-- TRY IT --
Give the lines below again exactly, starting with the line that holds "2. LiInSb<sub>2</sub> (space" and going on through the line that holds "3. magnesium germanium".

-- Saved entries --
Simulation summary

1. Tl<sub>3</sub>AsTe<sub>3</sub> (space group P2<sub>1</sub>3), temperature: 300: Boltzmann equation in PET-MAD, on a structure that the potential relaxed and DFT didn't average κ<sub>L</sub> at 300 K (MLIP, BTE) 0.21 W/mK, κ<sub>L</sub> along the highest-κ<sub>L</sub> direction (BTE, MLIP, 300 K) 0.21 W/mK, Boltzmann-transport lattice thermal conductivity κ<sub>l</sub> along the poorest-conducting direction at 300 K from a machine-learned force field 0.21 W/mK, ratio of largest to smallest principal lattice thermal conductivity at 300 K from the phonon Boltzmann equation with a machine-learnt potential 1.00, κ<sub>L</sub>,avg (300 K, isotopically pure, BTE, MLIP) 0.21 W/mK, mean ratio of phonon linewidth to phonon frequency at 300 K from the Boltzmann equation with MLIP force constants 7.51 %
2. LiInSb<sub>2</sub> (space group P-42<sub>1</sub>m): DFT (r2SCAN) density ρ 5.64 g/cm^3, E<sub>hull</sub> (compound itself excluded from the hull) 80 meV atom⁻¹, cohesive energy of the solid 2.55 eV atom⁻¹
3. magnesium germanium nitride (space group P-4m2): r²SCAN+rVV10 heat of formation -0.7 eV atom⁻¹
4. Cu2Ta2Nb2O11 (space group C2/c): r²SCAN+U rigidity modulus 68 GPa, elastic modulus 181 GPa
5. Nb<sub>2</sub>V<sub>5</sub>Cd<sub>7</sub> (space group P4/mmm): DFT (r2SCAN) atomic volume 18 A^3/atom
6. Sn<sub>4</sub>O<sub>2</sub>IBrF<sub>2</sub> (space group Pmna), gap: HSE06, wavelength: 248, period: 100, width: 30, height: 150: r²SCAN with the gap of HSE06, with independent particles Re(ñ) of the film at 248 nm 2.93, film k at 248 nm 1.63
7. MgBe<sub>2</sub>S<sub>3</sub> (space group Cc): G0W0 from r²SCAN calculated smallest direct gap from G0W0 with spin-orbit coupling 6.15 eV, calculated offset of the smallest direct gap above the band gap in G0W0 with SOC 0.27 eV
8. Na<sub>4</sub>GaVO<sub>4</sub> (space group R-3m): r²SCAN+U incompressibility 59 GPa
9. BaSiO3 (space group P63/mmc): DFT (r2SCAN) incompressibility 108 GPa
10. Ni<sub>7</sub>GeO<sub>12</sub> (space group C2): r²SCAN+U incompressibility 152 GPa
11. MgRh<sub>2</sub>TiO<sub>6</sub> (space group R3), temperature: 300, mass of: Rh, mass: 27.0: Boltzmann equation in PET-MAD, on a structure that the potential relaxed and DFT didn't, with Rh's mass set to 27 MLIP-BTE ⟨κ<sub>l</sub>⟩ at 300 K with one element assigned a different mass 13.49 W/mK, maximum directional κ<sub>lat</sub> at T = 300 K from the phonon BTE with an ML potential and an artificial mass for one element 13.53 W/mK, lattice thermal conductivity along the least conductive direction at 300 K (BTE, machine-learned potential, atomic mass of one element changed) 13.46 W/mK, κ<sub>lat</sub> anisotropy (max/min) at 300 K from the phonon BTE using an ML potential, with mass substitution on one element 1.01, isotopically pure κ<sub>lat</sub> at 300 K (orientational average, phonon BTE, machine-learned force field, mass substitution on one element) 13.58 W/mK, mean relative phonon linewidth at 300 K (BTE, machine-learning potential, one element's mass changed) 1.35 %
12. ZrTiRu<sub>4</sub>Sn<sub>2</sub> (space group P4/mmm), temperature: 300: Boltzmann equation in r²SCAN+rVV10 mean relative phonon linewidth at 300 K (BTE, r2SCAN) 0.26 %, off-diagonal fraction κ<sub>OD</sub>/κ<sub>L</sub> at 300 K (BTE, r2SCAN) 0.86 %
13. In<sub>5</sub>Ta<sub>5</sub>O<sub>4</sub>(CN<sub>2</sub>)F<sub>20</sub> (space group Pm), non-spin-polarized: hybrid DFT (HSE06) heat of formation -2.6 eV atom⁻¹
14. BaLaAlTiO<sub>6</sub> (space group F-43m): hybrid DFT (HSE06) heat of formation -3.3 eV atom⁻¹
15. SrMg<sub>2</sub>N<sub>2</sub> (space group P-3m1), gap: G0W0, wavelength: 193, period: 100, width: 30, height: 150: Meep, on r²SCAN with the gap of G0W0 from r²SCAN wire-grid polarizer extinction ratio at 193 nm 35.8 dB, wire-grid polarizer transmittance at 193 nm 28 %
16. Mg<sub>2</sub>Sn<sub>2</sub>AsP<sub>3</sub> (space group C2): Boltzmann equation in r²SCAN+rVV10 off-diagonal fraction κ<sub>OD</sub>/κ<sub>L</sub> at 300 K (BTE, r2SCAN) 0.51 %, anisotropy factor κ<sub>lat</sub>(max)/κ<sub>lat</sub>(min) at T = 300 K from the BTE with the r2SCAN meta-GGA 1.26, κ<sub>lat</sub> along the lowest-conductivity axis (T = 300 K, BTE, r²SCAN) 12.76 W/mK, mean relative phonon linewidth at 300 K (BTE, r2SCAN) 0.81 %, average lattice thermal conductivity at 300 K (r2SCAN+rVV10) 14.2 W/mK
17. RbIrTaO<sub>6</sub> (space group P4<sub>1</sub>22): DFT (r2SCAN) density ρ 6.72 g/cm^3, E<sub>hull</sub> (compound itself excluded from the hull) 18 meV atom⁻¹, cohesive energy of the solid 5.55 eV atom⁻¹
18. 1T-titanium diselenide, wavelength: 700, thickness: 10: r²SCAN+D4, for the best-conducting or the mean polarisation (remark: above a zero of ε1 at 0.35 eV that is too damped to count) lowest plasmon energy for the electric field along the most conductive direction or averaged over directions 6.97 eV
19. TlCr<sub>3</sub>V<sub>2</sub>S<sub>8</sub> (space group Cm): DFT (r2SCAN) attenuation length at a wavelength of 30.4 nm from time-dependent DFT 52.1 nm, attenuation length at a wavelength of 58.4 nm from time-dependent DFT 10.7 nm, reflectivity at 30.4 nm (TDDFT) 0.16 %, reflectivity at 58.4 nm (TDDFT) 17.9 %
20. CaCuPt<sub>2</sub>O<sub>6</sub> (space group Cmmm), temperature: 300: Boltzmann equation in the hybrid HSE06 average phonon linewidth as a percentage of frequency at 300 K from a BTE calculation at the HSE06 level 0.68 %, fractional contribution of the wave-like channel to κ<sub>ph</sub> at T = 300 K (BTE, HSE06 force constants) 0.44 %
21. Be3Al9C3N7 (space group R3m): DFT (r2SCAN) clamped-ion permittivity ε<sub>∞</sub> computed with the r2SCAN functional 4.93
22. B31 rhodium germanide: DFT (r2SCAN) heat of formation -0.6 eV atom⁻¹; vs experiment: formation enthalpy = -110 kJ/mol, or -0.59 eV per atom (by direct synthesis calorimetry)
23. antimony arsenide (space group P6<sub>3</sub>mc): DFT (r2SCAN) atomic volume 30 A^3/atom; vs experiment: SbAs (R-3m): volume = 25.35 Å³/atom (diffraction)
24. YScAl<sub>6</sub> (space group P4/mmm): DFT (r2SCAN) density ρ 3.40 g/cm^3, E<sub>hull</sub> (compound itself excluded from the hull) 22 meV atom⁻¹, cohesive energy of the solid 4.17 eV atom⁻¹, DOS at E<sub>F</sub> 0.30 per eV per atom
25. V<sub>3</sub>B<sub>8</sub> (space group C2/m), (11-3) slab: DFT (PBEsol) surface energy 2.8 J/m^2
26. Pb<sub>10</sub>Hf<sub>3</sub>Sn<sub>7</sub>O<sub>30</sub> (space group R3): hybrid DFT (HSE06) calculated VBM–CBM gap 3.4 eV
27. ScNiAl<sub>2</sub> (space group Cmcm): DFT (r2SCAN) r2SCAN resistivity of a square wire of width 8 nm at 300 K 21.3 μΩ·cm
28. ZrTi<sub>3</sub>N<sub>3</sub> (space group R3m): isotropic Eliashberg theory in r²SCAN r2SCAN superconducting transition temperature from isotropic Eliashberg theory including any spin-orbit correction 3.2 K
29. SrClF<sub>5</sub> (space group P-1): PBE0 net magnetization 0.0 Bohr magnetons per atom
30. CaTiTaVCo<sub>2</sub>RuSb<sub>4</sub> (space group R3m): DFT (PBEsol) rigidity modulus 55 GPa, elastic modulus 141 GPa
31. MgBe<sub>7</sub>Te<sub>8</sub> (space group C2), gap: HSE06, wavelength: 635, thickness: 500: r²SCAN with spin-orbit coupling, by independent particles and with the shift to HSE06's gap, at 635 nm SOC-included sub-direct-gap refractive index at 635 nm 2.70, SOC-included birefringence at 635 nm (if the photon energy is less than the direct gap) 0.004
32. AlTi<sub>4</sub>N<sub>5</sub> (space group P3m1), (10-12) slab: DFT (r2SCAN) surface energy 1.7 J/m^2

-- SOLUTION FOR THIS PROBLEM --
2. LiInSb<sub>2</sub> (space group P-42<sub>1</sub>m): DFT (r2SCAN) density ρ 5.64 g/cm^3, E<sub>hull</sub> (compound itself excluded from the hull) 80 meV atom⁻¹, cohesive energy of the solid 2.55 eV atom⁻¹
3. magnesium germanium nitride (space group P-4m2): r²SCAN+rVV10 heat of formation -0.7 eV atom⁻¹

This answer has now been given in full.